From rugby coach to pantomime dame: a Hong Kong-based Briton retraces his unusual journey
The villain in this year’s Hong Kong Players’ pantomime and self-professed ‘cockney geezer’ talks about his love for playing the dame and how he moves seamlessly from satin dresses to rugby jerseys
School of hard knocks I was born in Brockley, a poor part of southeast London, in 1958. Millwall (football) fans were the biggest hooligans on the estate. It was deprived and violent, ripe for modernisation, but there was honour amongst thieves. Everyone looked after each other.
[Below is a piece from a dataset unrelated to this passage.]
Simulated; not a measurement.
{"formula": "BaMnO3", "space_group": "R-3m", "property": "phonon spectrum", "method": {"name": "harmonic phonons by finite displacements in r²SCAN+U", "program": "The DFT code for the forces and phonopy 4.13 for the interpolation, with our own scripts for the force constants and sums", "known_error": "In our tests of r²SCAN on magnetic insulators, mostly with a U, the highest optical frequency at Γ, without any longitudinal shift, was typically 1% from the measured one and at worst 35% (17 crystals), and the entropy, which lacks the spins' part, up to 22% too low (4)."}, "notes": ["The force constants are from frozen waves at 4 distinct wavevectors, on a superlattice that is at least 11 Å across.", "The LO–TO splitting is from Born charges and ε∞ found by perturbation theory with PBEsol+U, on the crystal as relaxed in PBEsol+U, with a U of 3.9 eV on Mn, so the longitudinal modes and the highest frequency are less sure than the rest.", "The optical frequencies at Γ are without the shift of the longitudinal modes.", "The sums over the modes are given whether or not the crystal survives to each temperature, and leave out anharmonicity, thermal expansion and the spins' part.", "An instability between the calculated wavevectors could be missed, as could a weak one to a uniform strain.", "The Debye temperature is that of a Debye spectrum with the same mean frequency, and can lie far from the usual one, which rests on the sound waves.", "The dispersion's lines are in the reciprocal axes of the conventional cell, and run from Γ up to the wave that doubles the primitive cell. A point with * is interpolated, which is least sure for the lowest branches, and can make a real mode imaginary. At ζ = 0 the longitudinal modes have their shift for that direction.", "Wavevectors q are in the reciprocal axes of the conventional cell.", "The remaining notes are on the crystal's structure and ground state.", "In our tests on oxides, the gap in r²SCAN with a U missed measured ones by 0.5 eV on average, and was about as often too wide as too narrow.", "r²SCAN+U can choose the wrong magnetic order, or give one to a crystal that really has none."], "structure": {"cell": {"a": 5.673, "c": 20.963}, "sites": [["Ba", "3a", 0, 0, 0], ["Ba", "6c", 0, 0, 0.2193], ["Mn", "3b", 0, 0, 0.5], ["Mn", "6c", 0, 0, 0.3813], ["O", "9e", 0.5, 0, 0], ["O", "18h", 0.1469, 0.8531, 0.5585]], "relaxed_in": "r²SCAN+U (U = 1.7 eV on Mn)", "starting_structure": "a calculated one from the Materials Project"}, "values": {"has_imaginary_modes": false, "highest_frequency_cm-1": 726, "optical_frequencies_at_gamma_cm-1": [88, 100, 103, 103, 110, 114, 114, 153, 153, 160, 160, 195, 224, 259, 259, 263, 263, 298, 332, 332, 345, 355, 382, 420, 420, 427, 427, 433, 433, 435, 435, 441, 517, 517, 548, 548, 572, 572, 586, 631, 660, 704], "highest_longitudinal_frequency_at_gamma_cm-1": 717, "frequencies_at_zone_boundary_cm-1": {"q = (0, 0, 3/2)": [47, 47, 75, 75, 80, 93, 97, 123, 123, 148, 148, 162, 180, 180, 203, 232, 232, 243, 267, 280, 313, 313, 341, 341, 380, 380, 387, 422, 422, 437, 437, 440, 440, 448, 510, 510, 549, 549, 580, 580, 586, 603, 648, 672, 726], "q = (0, 1/2, 1)": [71, 84, 86, 93, 100, 104, 107, 123, 124, 149, 155, 185, 196, 213, 231, 236, 247, 247, 259, 295, 302, 321, 340, 352, 378, 380, 407, 424, 426, 426, 436, 437, 452, 466, 468, 510, 529, 548, 578, 583, 599, 621, 629, 653, 693], "q = (1/2, 0, 1/2)": [72, 77, 83, 92, 94, 106, 107, 116, 125, 145, 160, 170, 196, 213, 238, 247, 252, 254, 263, 267, 324, 327, 331, 348, 348, 403, 414, 421, 421, 432, 432, 435, 448, 465, 468, 517, 518, 546, 568, 572, 607, 612, 636, 672, 685]}, "dispersion_cm-1": {"(ζ, 0, 0)": {"ζ = 0": [0, 0, 0, 88, 100, 103, 103, 110, 114, 114, 153, 159, 160, 189, 195, 224, 259, 259, 263, 285, 298, 332, 343, 345, 355, 382, 420, 420, 427, 428, 433, 435, 435, 441, 444, 517, 548, 548, 549, 572, 586, 631, 660, 662, 704], "ζ = 3/4*": [68, 70, 82, 87, 90, 106, 113, 114, 116, 154, 155, 171, 174, 189, 193, 241, 242, 266, 283, 286, 296, 304, 342, 350, 373, 396, 401, 424, 427, 431, 434, 438, 449, 453, 473, 513, 539, 548, 560, 577, 608, 620, 645, 659, 701], "ζ = 3/2": [71, 84, 86, 93, 100, 104, 107, 123, 124, 149, 155, 185, 196, 213, 231, 236, 247, 247, 259, 295, 302, 321, 340, 352, 378, 380, 407, 424, 426, 426, 436, 437, 452, 466, 468, 510, 529, 548, 578, 583, 599, 621, 629, 653, 693]}, "(ζ, ζ, 0)": {"ζ = 0": [0, 0, 0, 88, 100, 103, 103, 110, 114, 114, 153, 159, 160, 189, 195, 224, 259, 259, 263, 285, 298, 332, 343, 345, 355, 382, 420, 420, 427, 428, 433, 435, 435, 441, 444, 517, 548, 548, 549, 572, 586, 631, 660, 662, 704], "ζ = 1/3*": [72, 80, 84, 89, 104, 108, 111, 116, 134, 139, 179, 181, 199, 211, 213, 242, 247, 264, 266, 285, 305, 330, 335, 352, 364, 389, 410, 419, 424, 436, 438, 441, 442, 463, 470, 513, 520, 549, 553, 601, 604, 617, 626, 666, 681], "ζ = 1/2": [71, 84, 86, 93, 100, 104, 107, 123, 124, 149, 155, 185, 196, 213, 231, 236, 247, 247, 259, 295, 302, 321, 340, 352, 378, 380, 407, 424, 426, 426, 436, 437, 452, 466, 468, 510, 529, 548, 578, 583, 599, 621, 629, 653, 693]}, "(0, 0, ζ)": {"ζ = 0": [0, 0, 0, 91, 100, 103, 103, 114, 114, 127, 153, 153, 160, 160, 195, 224, 259, 259, 263, 263, 298, 332, 332, 355, 366, 420, 420, 427, 427, 428, 433, 433, 435, 435, 517, 517, 548, 548, 572, 572, 585, 586, 657, 660, 717], "ζ = 3/4*": [32, 32, 66, 88, 88, 93, 97, 121, 121, 150, 150, 150, 169, 169, 175, 242, 242, 246, 290, 290, 292, 300, 337, 337, 386, 401, 401, 425, 425, 436, 436, 438, 438, 438, 513, 513, 549, 549, 576, 576, 584, 596, 653, 665, 722], "ζ = 3/2": [47, 47, 75, 75, 80, 93, 97, 123, 123, 148, 148, 162, 180, 180, 203, 232, 232, 243, 267, 280, 313, 313, 341, 341, 380, 380, 387, 422, 422, 437, 437, 440, 440, 448, 510, 510, 549, 549, 580, 580, 586, 603, 648, 672, 726]}}, "density_of_states": {"bin_width_cm-1": 40, "percent_of_modes": [0, 4, 14, 5, 7, 4, 8, 5, 6, 4, 14, 6, 3, 6, 4, 5, 3, 2, 0]}, "mean_frequency_cm-1": 337, "mean_frequency_by_element_cm-1": {"Ba": 105, "Mn": 332, "O": 417}, "debye_temperature_of_the_mean_frequency_K": 647, "widest_gap_cm-1": 0, "zero_point_energy_meV_per_atom": 62.8, "vibrational_free_energy_meV_per_atom": {"50 K": 63, "100 K": 61, "200 K": 51, "298 K": 33, "600 K": -58, "1000 K": -234}, "vibrational_entropy_J_per_K_mol_atoms": {"50 K": 1.6, "100 K": 5.5, "200 K": 13.7, "298 K": 20.7, "600 K": 35.9, "1000 K": 48.1}, "isochoric_heat_capacity_J_per_K_mol_atoms": {"50 K": 3.5, "100 K": 8.3, "200 K": 15.6, "298 K": 19.5, "600 K": 23.3, "1000 K": 24.3}, "isochoric_specific_heat_at_298_K_J_per_g_K": 0.406, "mean_on_site_force_constant_N_per_m": {"Ba": 102, "Mn": 430, "O": 186}, "rms_displacement_along_one_axis_at_298_K_Å": {"Ba": 0.08, "Mn": 0.059, "O": 0.079}, "rms_displacement_along_one_axis_at_0_K_Å": {"Ba": 0.036, "Mn": 0.035, "O": 0.056}, "rms_displacement_by_axis_at_298_K_Å": {"Ba": {"c": 0.091, "perpendicular to c": 0.074}, "Mn": {"c": 0.056, "perpendicular to c": 0.06}, "O": {"c": 0.079, "perpendicular to c": 0.08}}}, "measured": ["Measured on BaMnO3 (15R hexagonal perovskite, R-3m): Debye temperature 358 K (ceramic, calorimetric, relaxation calorimetry).", "Measured on BaMnO3 (P63/mmc): highest zone-centre phonon 660 cm⁻¹ (300 K, Raman scattering).", "Measured on BaMnO3 (P63/mmc): highest zone-centre phonon 653 cm⁻¹ (295 K, far-infrared ellipsometry)."], "ground_state": {"method": "r²SCAN+U", "program": "dft", "energy_above_hull_meV_per_atom": 0, "magnetic_order": "antiferromagnetic"}, "notes_on_the_results": {"notes": ["The zone's boundary is listed only where a wave doubles the cell. The softest mode there has 51% of its kinetic energy on Ba, 28% on O and 21% on Mn, and moves the atoms mostly perpendicular to c. O moves furthest.", "The spectrum has no gap wider than 6 cm⁻¹.", "The forces are those of its calculated antiferromagnetic order at 0 K."]}, "run_times": {"this_property": ["r²SCAN+U single point, 53 runs (spin-polarised): from 14 s (30 atoms, 100 k-points) to 1.8 min (60 atoms, 50 k-points) on 16 vCPUs (AMD EPYC), summing to 59 min.", "PBEsol+U single point, 2 runs (30 atoms, spin-polarised): 14 s (32 k-points) and 38 s (98 k-points) on 4 vCPUs.", "PBEsol+U relaxation (30 atoms, 32 k-points, spin-polarised, 7 steps): 36 s on 4 vCPUs (Intel Xeon 6975P-C).", "PBEsol+U single point with band energies, 2 runs (30 atoms, 98 k-points, spin-polarised): 37 s (bands at 40 k-points) and 38 s (bands at 14 k-points) on 4 vCPUs (Intel Xeon 6975P-C).", "PBEsol+U DFPT permittivity and Born charges with their ground state (30 atoms, 49 k-points, 160-point k-mesh for the field's response in a reduced basis, spin-polarised): 6.5 min on one H100 GPU.", "phonopy, phonon spectrum and thermal properties from given force constants (15 atoms): 8 s on 4 vCPUs (AMD EPYC).", "phonopy, phonon density of states from given force constants (15 atoms): 4 s on 4 vCPUs (AMD EPYC).", "phonopy, phonon dispersion from given force constants (15 atoms): 2 s on 4 vCPUs (AMD EPYC).", "Together these used 16 vCPU-hours and 6.5 min of an H100."]}}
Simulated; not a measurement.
{"material": "NiBi₂ on InAlAs₂(001)", "family": "metallic compounds on III–V and II–VI semiconductors", "design": {"semiconductor": "InAlAs2", "face": "(001)", "contact": "NiBi2"}, "name": "NiBi₂ on InAlAs₂(001)", "semiconductor": "InAlAs2", "semiconductor_face": "(001)", "contact": "NiBi2", "contact_structure": "relaxed from COD 4003075", "contact_space_group": "C2/m", "spin": "none, so any magnetic order is left out", "terminating_element": null, "segregated_element": null, "method": "Periodic cells of alternating semiconductor and contact, each with two interfaces and its own orientation of the contact, which takes the strain. The learned potential PET-MAD chose each cell's endings and arrangement. Our DFT code then relaxed all but the semiconductor's middle in r²SCAN (PAW, 480 eV). A barrier joins r²SCAN's Fermi level to the bulk's HSE06 band edges through the electrostatic potential in that middle, with spin–orbit coupling in the valence edge. It and the interface energy are means of the cell's two interfaces. The interface energy is against the bulk semiconductor and the strained contact, whose strain energy is the learned potential's, at the chemical potentials given, and against the pure element for any added atoms. A relaxation has settled once its forces are under 0.12 eV/Å and the next step promises under 0.03 eV, or once they are under 0.35 eV/Å and two steps have gained under 0.03 eV.", "check_against_measurements": {"summary": "This method failed its comparison with measurements on such contacts. Against 47 published barriers of cleanly laid contacts on III–V crystals, nearly all pure metals and two on an antimony-covered face, it was 0.30 eV off (root mean square), and 0.19 eV too low on average. The difference between two contacts on one crystal was 0.22 eV off, which is worse than the 0.17 eV of predicting none, though the difference between two semiconductors under one metal did beat that. These compounds, the ordered alloys and interface energies are unchecked. So these values are this method's, and aren't known to be a real contact's.", "properties": {}}, "notes": ["arsenic's chemical potential is against its layers as r²SCAN relaxed them, which lie much further apart than in grey arsenic", "every interface is clean and at 0 K; the search lets the outer 3 to 4 Å of each crystal mix, which for a reactive metal can take up most or all of the contact, as that may be only 11 Å thick", "the search is short and can miss the lowest arrangement, and the barriers have no image lowering or band bending", "the k-mesh is shifted to leave out the zone's centre, so states at a band's very edge aren't sampled; a negative barrier means that the Fermi level lies in the band, and its size is rough", "VASP supplied the band edges' small steps from the k-mesh to the true extrema, and the spin–orbit shift", "InAlAs₂ is an ordered crystal, which stands for the alloy with equal parts"], "caution": "Some of these results are doubtful; see the notes after them.", "electron_barrier_eV": 0.55, "hole_barrier_eV": 0.81, "hse06_band_gap_eV": 1.36, "interface_energy_J_per_m2": 0.57, "values_are": "means over the cells", "cells_without_a_result": 0, "barrier_standard_error_eV": 0.17, "barrier_standard_error_is": "from these cells' scatter", "chemical_potentials_against_the_elements_eV": {"In": -0.66, "Al": -0.66, "As": -0.32, "Ni": 0.02, "Bi": 0.02}, "cells": [{"contact_face": "(100)", "contact_strains_percent": [5.7, -3.5], "area_angstrom2": 69.1, "formula": "Al20As40Bi32In16Ni12", "electron_barrier_eV": 0.08, "hole_barrier_eV": 1.28, "interface_energy_J_per_m2": 0.47, "k_mesh": [4, 2, 1], "largest_force_eV_per_angstrom": 0.05, "relaxation_settled": true, "thickest_mixed_layer_angstrom": 0.0, "contact_atoms": 44, "contact_atoms_over_3.6_angstrom_from_the_semiconductors": 36, "structure_from_the_learned_potential": {"lattice_angstrom": [[4.156, 4.156, 0.0], [-8.311, 8.311, 0.0], [4.445, -1.37, 46.368]], "species": ["Bi",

My dad, who was a bit of a villain, died at 38. I was six, my brother was two and my sisters were 10 and 12. Mum had some sort of breakdown. Dad left her debt and four kids to raise. Mum didn’t do much mothering in the regular sense, but always tried to help everyone, giving what she didn’t have or looking after others’ kids. Sometimes, eight kids would be running around in our small two-bedroom council house that had a bath in the kitchen.
I rarely went to primary school until the final year. Lorraine took over, aged six I was told I was the man of the house. We had to devise strategies to survive. Despite this, there were positives in my upbringing. Lorraine was the first girl at our school to go to uni. She was my role model and inspiration and in many ways still is. I had a lot of catching up to do in the last year of primary school and then went to Sedgehill Comprehensive, in Catford, with 2,500 kids, the same one as Lorraine.
The sounds of war At Sedgehill, both my drama and (physical education) teachers helped channel my energies. They developed something they saw in me. The two contradictory interests have continued throughout my life. My first theatre break was on the sidelines of Oh! What a Lovely War when I was 11. I was a great mimic, so they got me to do the sound effects like bombs, machine guns, trains and grenades. When they called me on stage to take a bow, I was hooked.